A follow on to the SM-3, the SM-3 IIA is a larger and more high-tech interceptor missile able to destroy threatening targets at longer ranges; the weapon, being developed as part of a cooperative arrangement between the US Missile Defense Agency and Japan, is designed to work in tandem with Aegis radar systems to track and destroy approaching enemy missiles – by knocking them out
of the sky.
Amy Cohen, SM-3 Program Director, told Warrior Maven in an interview that the SM-3 IIA program is on track.
The effort is part the Pentagon’s European Phased Adaptive Approach, an initiative aimed at building upon the success of Aegis missile defense at-sea with land sites in Poland and Romania.

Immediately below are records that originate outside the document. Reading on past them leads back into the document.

With r²SCAN, we obtain for BaNiCuP2 (I-4m2) a shear modulus of 39.5 GPa, a Young's modulus of 101 GPa, a Poisson ratio of 0.27, a density of 5.67 g/cm³, a hydrostatic bulk modulus of 74.2 GPa and a universal anisotropy index of 0.99.
Calculations on C18H32O22Y2 (P-1) with r2SCAN+rVV10 yield a shear modulus of 10.6 GPa, a Young's modulus of 28.0 GPa, a Poisson ratio of 0.32, a density of 1.83 g/cm³, a hydrostatic bulk modulus of 21.9 GPa and a universal anisotropy index of 4.6.
Calculations on Ti3Fe2Co (P4/mmm) with r²SCAN yield a shear modulus of 85.2 GPa, a Young's modulus of 211 GPa, a Poisson ratio of 0.24, a density of 6.61 g/cm³, a hydrostatic bulk modulus of 134 GPa and a universal anisotropy index of 0.04.
With r²SCAN, we obtain for YBiSiO5 (Pbca) a shear modulus of 62.7 GPa, a Young's modulus of 160 GPa, a Poisson ratio of 0.28, a density of 6.31 g/cm³, a hydrostatic bulk modulus of 119 GPa and a universal anisotropy index of 0.22.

1. H₂S on H-covered Co(0001) (θ_H = 1 ML, fcc hollows), molecular adsorption, coverage 1.19 nm⁻²: rev-vdW-DF2 (remark: not checked against measurements) adsorption energy, negative when adsorption is favourable -0.17 eV
2. zirconium trialuminide in I4/mmm, tetragonal, vacant aluminum site, Wyckoff position 4c (Al), D0_23 phase: RPBE + defect scattering theory (remark: not checked against measurements) average residual resistivity per at.% over crystal directions, dilute limit 19.6 μΩ cm per at.%
3. TiN(100) (clean surface), tricarbonyl(2,3-dimethylbutadiene)ruthenium adsorbed on a full inhibitor layer of ethanol (bound by EtOH → C2H5O* + ½ H2; 6.7 per nm²), less one molecule per cell,, A = 1.78 nm² per cell: optB88-vdW//r2SCAN+rVV10 (remark: not checked against measurements; its electronic state is in doubt) molecular adsorption energy, E(surface + molecule) − E(surface) − E(molecule) -0.78 eV
4. m-phase HfO₂ (P21/c) with a cerium content of 12.5% of all cations, zero external stress, random alloy modelled by one Hf₂₈Ce₄O₆₄ SQS: r2SCAN+rVV10 direction-averaged clamped-strain static permittivity 19.1, minimum principal static dielectric constant (clamped, constant strain) 16.2, intermediate principal static dielectric constant at constant strain 19.7, largest principal static relative permittivity ε^S 21.5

Calculated properties

[optB86b-vdW] HfSnTe3S [Pm] (remark: doubtful): density of states within about 0.2 eV of the Fermi level = 0.223 states/eV per atom
[DFT (PBE)] InGaSb₂N₄ [R3m]: density of states within about 0.2 eV of the Fermi level = 0.177 states/eV per atom
[LDA (VWN)] LaMnZn2 [P4/mmm]: density of states within about 0.2 eV of the Fermi level = 0.813 states/eV per atom, mean Fermi velocity = 3.439 10⁵ m/s, spin polarisation near the Fermi level = -16.51 %, largest spin moment on one atom = 3.202 μB
[DFT-LDA] Ni2In-type Mn2Sn [P63/mmc] (remark: doubtful): density of states within about 0.2 eV of the Fermi level = 0.967 states/eV per atom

Calculated properties

| Compound | Space group | System | Method | Result | experiment |
|---|---|---|---|---|---|
| Ta$_2$O$_5$ | Cmmm | (100) surface, 5.8 Å film | HSE06@PBE | conduction band minimum below the vacuum level 3.18 eV | Ta2O5 (phase not stated): electron affinity 3.3 eV |
| NiZnAl4 | I422 | (100) surface, 9.1 Å film | DFT (PBEsol) | surface energy γ 1.29 J m-2 | - |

Called Aegis Ashore, the land sites are intended to protect the European continent from potential future ballistic missile threats such as Russia and Iran, among others.
Russia’s reported violations of the INF treaty, resulting in firing of medium-range ballistic missiles, is regarded by many as a substantial threat to NATO countries in Europe. Accordingly, it comes as little surprise that the Pentagon is working vigorously to bolster missile defense in the region. Certain land-fired ballistic missiles fired from Russian territory could, at very least, threaten many NATO-allied bases, force concentrations and other assets.
An Aegis Ashore site became operational in Romania in 2015, and another is slated to stand up in Poland sometime later this year.
A Missile Defense Agency official told Warrior Maven that “the SM-3 Block IIA missile is a larger version of the SM-3 IB in terms of boosters and the kinetic warhead, which allows for increased operating time. The second and third stage boosters on the SM-IIA are 21” in diameter, allowing for longer flight times and engagements of threats higher in the exo-atmosphere.”